Yesterday was a busy day. Katie did a good job of chronicling it; for anyone who saw the picture of me with our little Haitian friend I hope you had the same thought as me. "He looks terrible!" When I saw the pictures I immediately shaved and ran a comb through my hair. Sometimes in the middle of all this chaos you forget to make sure you don't look like you are in the middle of chaos.
Haitians won't leave the house if they are not dressed as best as they can be. Two weeks ago I would have said that seems ridiculous in the midst of all their poverty. However, now think it is admirable that they don't want to look as bad off as they are. Kind of a "don't let em see you bleed" mentality.
I was asked to take my awesome Spanish skills and go help navigate on a mission to the DR border. A truck with supplies and volunteers had blown out its transmission in Carbral. I eagerly volunteered, but was really unaware of what I was jumping into. I was in the truck for 13 hours with two very interesting characters. "Very interesting characters" on this blog means "might be crazy".
Let me be clear how we were doing this. We had 1 truck, 20 g of diesel, my US cell phone, and the name of a town. We were not sure if/when the border was open, exactly where the truck and team was, or how far it was in the DR.
"Truck" is generous. It was a typical Haitian Box truck- the head lamps were dim, there was only 1 working side mirror (which was cracked), and it had "A Vende" (Creole: For Sale?) spray painted on the side. It probably wouldn't be street legal in any other place, but... degaje.
Our main contact's cell phone died so we couldn't ask him exactly where he was or what it looked like. We didn't have a map, so we were not sure where this town was. We also didn't have the most conversationally fluent Spanish speaker.
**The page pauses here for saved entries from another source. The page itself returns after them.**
{"formula": "SrMnAsH", "sg": "P4/nmm, tetragonal", "xc": "r2SCAN", "highest magnetic moment on any atom [Bohr magnetons]": 3.92, "μ_0M_s [T]": 0.00, "E(lowest non-FM order) − E(FM) [meV per magnetic atom]": -474}
{"formula": "HfVMoN", "sg": "P4/nmm, tetragonal", "xc": "r2SCAN", "highest magnetic moment on any atom [Bohr magnetons]": 1.03, "μ_0M_s [T]": 0.28, "magnitude of the spin polarisation P at the Fermi energy [%]": 17, "E(lowest non-FM order) − E(FM) [meV per magnetic atom]": 41.5}
{"formula": "Co₂Mn₃O₈", "sg": "R3m, rhombohedral", "xc": "r2SCAN", "highest magnetic moment on any atom [Bohr magnetons]": 2.39, "μ_0M_s [T]": 0.44, "magnitude of the spin polarisation P at the Fermi energy [%]": 98, "E(lowest non-FM order) − E(FM) [meV per magnetic atom]": -46}
{"formula": "LaOs₂O₆", "sg": "P2₁/m, monoclinic", "xc": "r2SCAN", "highest magnetic moment on any atom [Bohr magnetons]": 0.41, "μ_0M_s [T]": 0.00, "magnitude of the spin polarisation P at the Fermi energy [%]": 0.0, "E(lowest non-FM order) − E(FM) [meV per magnetic atom]": -22}
{"formula": "Fe₃Co₂Ga", "sg": "P-3m1, trigonal", "xc": "r2SCAN", "highest magnetic moment on any atom [Bohr magnetons]": 2.90, "μ_0M_s [T]": 1.84, "magnitude of the spin polarisation P at the Fermi energy [%]": 38, "E(lowest non-FM order) − E(FM) [meV per magnetic atom]": 97}
{"formula": "Gd₃O₂Cl₅", "sg": "P2₁/m, monoclinic", "xc": "r²SCAN+rVV10", "remark": "the magnetic order is undecided", "highest magnetic moment on any atom [Bohr magnetons]": 6.86, "μ_0M_s [T]": 0.00, "E(lowest non-FM order) − E(FM) [meV per magnetic atom]": -2}
{"formula": "Fe₃B₂", "sg": "P4/mbm, tetragonal", "xc": "r2SCAN", "highest magnetic moment on any atom [Bohr magnetons]": 2.68, "μ_0M_s [T]": 1.90, "magnitude of the spin polarisation P at the Fermi energy [%]": 32}
{"formula": "Hf₂Fe₃Co₃B₄", "sg": "P6/mmm, hexagonal", "xc": "r2SCAN", "highest magnetic moment on any atom [Bohr magnetons]": 1.77, "μ_0M_s [T]": 0.00, "magnitude of the spin polarisation P at the Fermi energy [%]": 0.0, "E(lowest non-FM order) − E(FM) [meV per magnetic atom]": -15}
{"formula": "Cs₂MnO₃", "sg": "P2₁/m, monoclinic", "xc": "r²SCAN+U", "highest magnetic moment on any atom [Bohr magnetons]": 2.59, "μ_0M_s [T]": 0.00, "E(lowest non-FM order) − E(FM) [meV per magnetic atom]": -84.7}
{"formula": "MnFeCl₄", "sg": "R-3m, rhombohedral", "xc": "r²SCAN+U+rVV10", "remark": "the magnetic order is undecided", "highest magnetic moment on any atom [Bohr magnetons]": 4.49, "μ_0M_s [T]": 0.09, "E(lowest non-FM order) − E(FM) [meV per magnetic atom]": -1}
{"formula": "Y2Co3", "sg": "Immm", "xc": "PBE", "highest magnetic moment on any atom [Bohr magnetons]": 1.36, "μ_0M_s [T]": 0.00, "magnitude of the spin polarisation P at the Fermi energy [%]": 0.0, "E(lowest non-FM order) − E(FM) [meV per magnetic atom]": -2}
{"formula": "rutile FeF2", "sg": "P42/mnm", "xc": "HSE06", "highest magnetic moment on any atom [Bohr magnetons]": 3.45, "μ_0M_s [T]": 0.00, "E(lowest non-FM order) − E(FM) [meV per magnetic atom]": -20, "experiment": "ordered moment 3.93 μB (rutile, single crystal, for Fe, high-energy nonresonant magnetic x-ray diffraction); FeF2 (amorphous): saturation moment per atom 1.3 μB (film, approximate; saturated at high field, below 21 K, magnetization)"}
{"formula": "LiMn₂Zn₂P₃", "sg": "P3m1, trigonal", "xc": "r²SCAN+rVV10", "highest magnetic moment on any atom [Bohr magnetons]": 3.75, "μ_0M_s [T]": 0.00, "E(lowest non-FM order) − E(FM) [meV per magnetic atom]": -432.9}
{"formula": "CsCu2ClF5", "sg": "Cc", "xc": "r2SCAN", "highest magnetic moment on any atom [Bohr magnetons]": 1.00, "μ_0M_s [T]": 0.00, "E(lowest non-FM order) − E(FM) [meV per magnetic atom]": -49}
{"formula": "ScCr₂NbS₆", "sg": "R-3, rhombohedral", "xc": "r²SCAN+rVV10", "highest magnetic moment on any atom [Bohr magnetons]": 2.89, "μ_0M_s [T]": 0.48, "E(lowest non-FM order) − E(FM) [meV per magnetic atom]": 16.1}
{"formula": "Gd₂NiAs₂", "sg": "P6₃/mmc, hexagonal", "xc": "r2SCAN", "remark": "the magnetic order is undecided", "highest magnetic moment on any atom [Bohr magnetons]": 7.04, "μ_0M_s [T]": 0.00, "magnitude of the spin polarisation P at the Fermi energy [%]": 0.0, "E(lowest non-FM order) − E(FM) [meV per magnetic atom]": -2}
We ran r²SCAN+rVV10 on Ta(110) surface alloy with 25 at.% Ge in the outermost layer (remark: the clean slab's structure differs between functionals; the added element's arrangement is assumed) and found that its WF is 4.37 eV.
Experiment gives Cu (Fm-3m) a work function of 4.8 eV (surface before alkali metal deposition). We ran LDA on rescaled PBEsol geometries on the (223) facet of Cu (Fm$\bar{3}$m) (non-reconstructed, misoriented from the (111) plane) (remark: not checked against measurements) and found that its WF is 5.00 eV.
Experimentally, ZrC (Fm-3m) has a work function of 3.9 eV. We ran r2SCAN meta-GGA on the (111) facet of ZrC (Fm$\bar{3}$m) (stepped slab, thickness 16.3 Å, in-plane cell 6.66 Å × 6.66 Å, cell angle 60°) (remark: may depend on the slab's thickness; r2SCAN probably overstates the clean faces' magnetism) and found that its WF is 4.53 eV.
We ran DFT (PBEsol) on the (7 7 -2) surface of W (Im-3m) (unreconstructed, vicinal to (110)) (remark: not checked against measurements) and found that its WF is 4.61 eV.
We ran RPBE//rev-vdW-DF2 on the (210) surface of PdAl (P213) (outer planes as cut: AlPd/AlPd/Pd/Al at depths of 0.0/1.5/1.7/1.8 Å) (remark: not checked against measurements) and found that its WF is 4.10 eV.
When Mo(110) under 1.5% of biaxial tension is calculated with r²SCAN+rVV10, the WF is 4.68 eV.
As measured, ZrAl3 (phase not stated) has a work function of 3.31 eV (1400 K, approximate). We ran rev-vdW-DF2 on the (103) facet of ZrAl$_{3}$ (I4/mmm) (outer planes as cut: Zr/Al/Al/Al at depths of 0.0/0.4/0.8/1.2 Å, axes: 4.0 × 4.0 × 17.3 Å) (remark: not checked against measurements) and found that its WF is 3.79 eV.
Experimentally, Ni2Si (Pnma) has a work function of 4.9 eV. We ran r²SCAN+rVV10//rev-vdW-DF2 on the (102) facet of Ni$_{2}$Si (Pnma) (outer planes as cut: Ni2/Ni/Ni/Si at depths of 0.0/0.5/0.9/1.1 Å, axes: 5.0 × 3.7 × 7.0 Å) (remark: not checked against measurements) and found that its WF is 4.75 eV.
We ran r²SCAN+rVV10//rev-vdW-DF2 on the (010) facet of ScSi (Cmcm) (outer planes as cut: Sc/Sc/Si/Si at depths of 0.0/2.2/2.8/4.4 Å, axes: 4.0 × 9.9 × 3.7 Å) (remark: not checked against measurements) and found that its WF is 2.86 eV.
When ZrSi2 (Cmcm) is measured, the work function is 3.95 eV. We ran r²SCAN+rVV10//rev-vdW-DF2 on the (110) surface of ZrSi2 (Cmcm) (outer planes as cut: Zr/Si/Si/Si at depths of 0.0/0.5/1.2/1.6 Å, axes: 3.7 × 14.8 × 3.7 Å) (remark: not checked against measurements) and found that its WF is 3.21 eV.
Experimentally, Al3Ta (phase not stated) has a work function of 3 eV (1500 K, approximate). When the (110) facet of Al$_{3}$Ta (I4/mmm) (outer planes as cut: AlTa/Al2/AlTa/Al2 at depths of 0.0/1.4/2.7/4.1 Å, axes: 3.8 × 3.8 × 8.6 Å) is calculated with r²SCAN+rVV10//rev-vdW-DF2 (remark: not checked against measurements), the WF is 4.36 eV.
When the (10$\bar{1}$0) facet of WAl$_{5}$ (P6$_{3}$22) (outer planes as cut: Al4/Al3W/Al3W/Al4 at depths of 0.0/1.4/2.8/4.2 Å) is calculated with optB88-vdW//rev-vdW-DF2 (remark: not checked against measurements), the WF is 3.96 eV.
We ran DFT (PBEsol) on a coherently strained 2 ML Cu overlayer on Ir(111) (remark: the added element's arrangement is assumed) and found that its WF is 4.60 eV.
When the (331) surface of PtAl2 (Fm-3m) (outer planes as cut: Al/Al/Pt/Al at depths of 0.0/0.7/1.0/1.4 Å) is calculated with RPBE//rev-vdW-DF2 (remark: not checked against measurements; the surface reconstructs far from this termination), the WF is 4.01 eV.
When the (211) facet of Al$_{3}$Ti (I4/mmm) (outer planes as cut: Al/Al/Al/Ti at depths of 0.0/0.4/0.8/1.3 Å, axes: 3.8 × 3.8 × 8.6 Å) is calculated with optB88-vdW//rev-vdW-DF2 (remark: not checked against measurements), the WF is 4.39 eV.
When MoSi2 (I4/mmm) is measured, the work function is 4.73 eV. We ran RPBE//rev-vdW-DF2 on the (102) facet of MoSi$_{2}$ (I4/mmm) (outer planes as cut: Si/Si/Mo/Si at depths of 0.0/0.4/0.8/1.2 Å, axes: 3.2 × 3.2 × 7.9 Å) (remark: not checked against measurements) and found that its WF is 4.91 eV.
Simulation summary

At the DFT (LDA) level, B1 strontium monosulfide (+2.4% axial strain along [111] at fixed cross-section) shows a directional harmonic mean hole mass ⟨1/mh*⟩⁻¹ of 0.504 mₑ, an elastic strain energy of 4.333 meV atom⁻¹ and a uniaxial stress (+ tensile, − compressive) of 2.227 GPa.
According to DFT-PBE, wurtzite AlN (space group P63mc) (+1% biaxial strain in the (0001) plane) has a directional harmonic mean hole mass ⟨1/mh*⟩⁻¹ of 0.647 mₑ, an elastic strain energy of 2.829 meV atom⁻¹ and a mean in-plane normal stress in the tension-positive convention of 4.311 GPa.
According to DFT-PBE, c-boron nitride ((110) plane strained biaxially by +3%, remaining dimensions unchanged) has a directional harmonic mean hole mass ⟨1/mh*⟩⁻¹ of 0.543 mₑ.
At the DFT-PBEsol level, boron subphosphide (B6P) (space group R-3m) (under biaxial strain of +1.2% in the (0001) plane) shows a directional harmonic mean hole mass ⟨1/mh*⟩⁻¹ of 0.710 mₑ, an elastic strain energy of 3.595 meV atom⁻¹ and a mean in-plane normal stress in the tension-positive convention of 6.254 GPa.
At the DFT-r2SCAN level, chalcopyrite lithium gallium ditelluride (at 2 GPa) shows a directional harmonic mean hole mass ⟨1/mh*⟩⁻¹ of 0.363 mₑ.
At the DFT-PBEsol level, ordered Mg0.5Zn0.5O (space group P3m1) (uniaxial strain ε = +1.5% along [0001]) (remark: doubtful) shows a directional harmonic mean hole mass ⟨1/mh*⟩⁻¹ of 0.748 mₑ.
According to DFT-PBEsol, 2H-SiC (space group P63mc) (+2.25% shear strain between [0001] and [11-20]) has a directional harmonic mean hole mass ⟨1/mh*⟩⁻¹ of 0.683 mₑ, an elastic strain energy of 2.446 meV atom⁻¹ and a σ_shear of 3.385 GPa. In the lab, unstrained SiC (α, hexagonal, P63mc) shows a hole mass of 1 m_e.
According to r2SCAN+rVV10, LiBGeO4 (space group I-4) (under biaxial strain of -0.8% in the (001) plane) (remark: doubtful) has a directional harmonic mean hole mass ⟨1/mh*⟩⁻¹ of 3.824 mₑ.
According to TPSS, cuprite red copper oxide has a directional harmonic mean hole mass ⟨1/mh*⟩⁻¹ of 0.416 mₑ. In experiments on it, the hole mass is 0.58 m_e (cyclotron resonance).
According to DFT-PBEsol, YScGa2N4 (space group P4mm) (remark: doubtful) has a directional harmonic mean hole mass ⟨1/mh*⟩⁻¹ of 0.387 mₑ.
According to DFT-r2SCAN, zinc monoxide (ZnO) (space group F-43m) has a directional harmonic mean hole mass ⟨1/mh*⟩⁻¹ of 0.503 mₑ. When ZnO (P63mc) is measured, the hole mass is 0.59 m_e (overall value).
According to PBE+D4, cubic boron monoarsenide has a directional harmonic mean hole mass ⟨1/mh*⟩⁻¹ of 0.233 mₑ.
According to LDA+SOC, wurtzite Si0.5Ge0.5 (space group P63mc) (remark: doubtful: the gap is so narrow that the bands may be inverted) has a directional harmonic mean hole mass ⟨1/mh*⟩⁻¹ of 0.160 mₑ.
According to DFT-PBEsol, ordered AlP0.5Sb0.5 (space group P-4m2) (uniaxial strain ε = -0.75% along [001]) has a directional harmonic mean hole mass ⟨1/mh*⟩⁻¹ of 0.236 mₑ, a Hill-averaged shear modulus GH of 35.97 GPa, a polycrystalline Young's modulus (Hill) of 91.74 GPa, an elastic constant C11 of 123.8 GPa and an elastic constant C12 of 29.90 GPa.
According to PBE+D3, rock-salt barium monosulfide (space group Fm-3m) (under biaxial strain of +1% in the (001) plane) has a directional harmonic mean hole mass ⟨1/mh*⟩⁻¹ of 0.560 mₑ, an elastic strain energy of 2.111 meV atom⁻¹ and a mean in-plane normal stress in the tension-positive convention of 1.003 GPa.
At the PBE+D3(BJ) level, CuAu-ordered Ga0.5Al0.5N (under biaxial strain of +2.4% in the (001) plane) (remark: doubtful) shows a directional harmonic mean hole mass ⟨1/mh*⟩⁻¹ of 0.549 mₑ.
According to AM05, K4HI3 (space group Pm-3m) (remark: doubtful) has a directional harmonic mean hole mass ⟨1/mh*⟩⁻¹ of 5.284 mₑ.
According to DFT-PBEsol, NbN (space group I41md) (remark: doubtful: the gap is so narrow that the bands may be inverted) has a directional harmonic mean hole mass ⟨1/mh*⟩⁻¹ of 0.834 mₑ.
At the DFT (LDA) level, rock-salt SrO (space group Fm-3m) (+2.25% biaxial strain in the (001) plane) shows a directional harmonic mean hole mass ⟨1/mh*⟩⁻¹ of 0.795 mₑ, an elastic strain energy of 10.76 meV atom⁻¹ and a mean in-plane normal stress in the tension-positive convention of 4.574 GPa.
According to DFT-PBEsol, TiNiSi (space group F-43m) has a directional harmonic mean hole mass ⟨1/mh*⟩⁻¹ of 1.139 mₑ, a Hill-averaged shear modulus GH of 100.4 GPa, a polycrystalline Young's modulus (Hill) of 252.0 GPa, an elastic constant C11 of 289.2 GPa and an elastic constant C12 of 112.0 GPa.
At the GFN1-xTB (tight binding) level, zinc-blende BP (space group F-43m) (+1.5% biaxial strain in the (110) plane) shows a directional harmonic mean hole mass ⟨1/mh*⟩⁻¹ of 0.234 mₑ, an elastic strain energy of 6.557 meV atom⁻¹ and a mean in-plane normal stress in the tension-positive convention of 5.700 GPa.
At the DFT (LDA) level, sodium antimony hexafluoride (NaSbF6) (space group Fm-3m) (at 3 GPa) (remark: doubtful) shows a directional harmonic mean hole mass ⟨1/mh*⟩⁻¹ of 3.614 mₑ.
At the DFT-PBEsol level, B2NP (space group I-42d) (+0.5% biaxial strain in the (110) plane) shows a directional harmonic mean hole mass ⟨1/mh*⟩⁻¹ of 0.653 mₑ, a Hill-averaged shear modulus GH of 221.8 GPa, a polycrystalline Young's modulus (Hill) of 506.0 GPa, an elastic strain energy of 0.784 meV atom⁻¹ and a mean in-plane normal stress in the tension-positive convention of 3.042 GPa.
At the DFT-PBEsol level, rock-salt lead monoselenide (uniaxial strain ε = +3% along [001]) (remark: doubtful: the gap is so narrow that the bands may be inverted) shows a directional harmonic mean hole mass ⟨1/mh*⟩⁻¹ of 0.099 mₑ. As measured, unstrained PbSe (halite, Fm-3m) has a hole mass of 0.34 m_e.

We managed to locate them around 1 am (we left PAP at 5 pm). We split the load between the two trucks. We towed the brokedown deuce and a half (Big Truck) with a 4 cylinder diesel truck (small truck).
I wasn't staring at the speedometer the whole time (someone had to watch the 1 side mirror), but I think we averaged 15 mph. We didn't break anything, but we did torque some metal severely. We pulled back into campus as 7 am.
I would say the trip was a success. We got the team and the supplies here (Cooking Gas!) and we only got in 1 wreck. Don't worry, it was a Haitian fender bender- meaning we are not sure who scraped against who, and we just yelled at each other in Creole.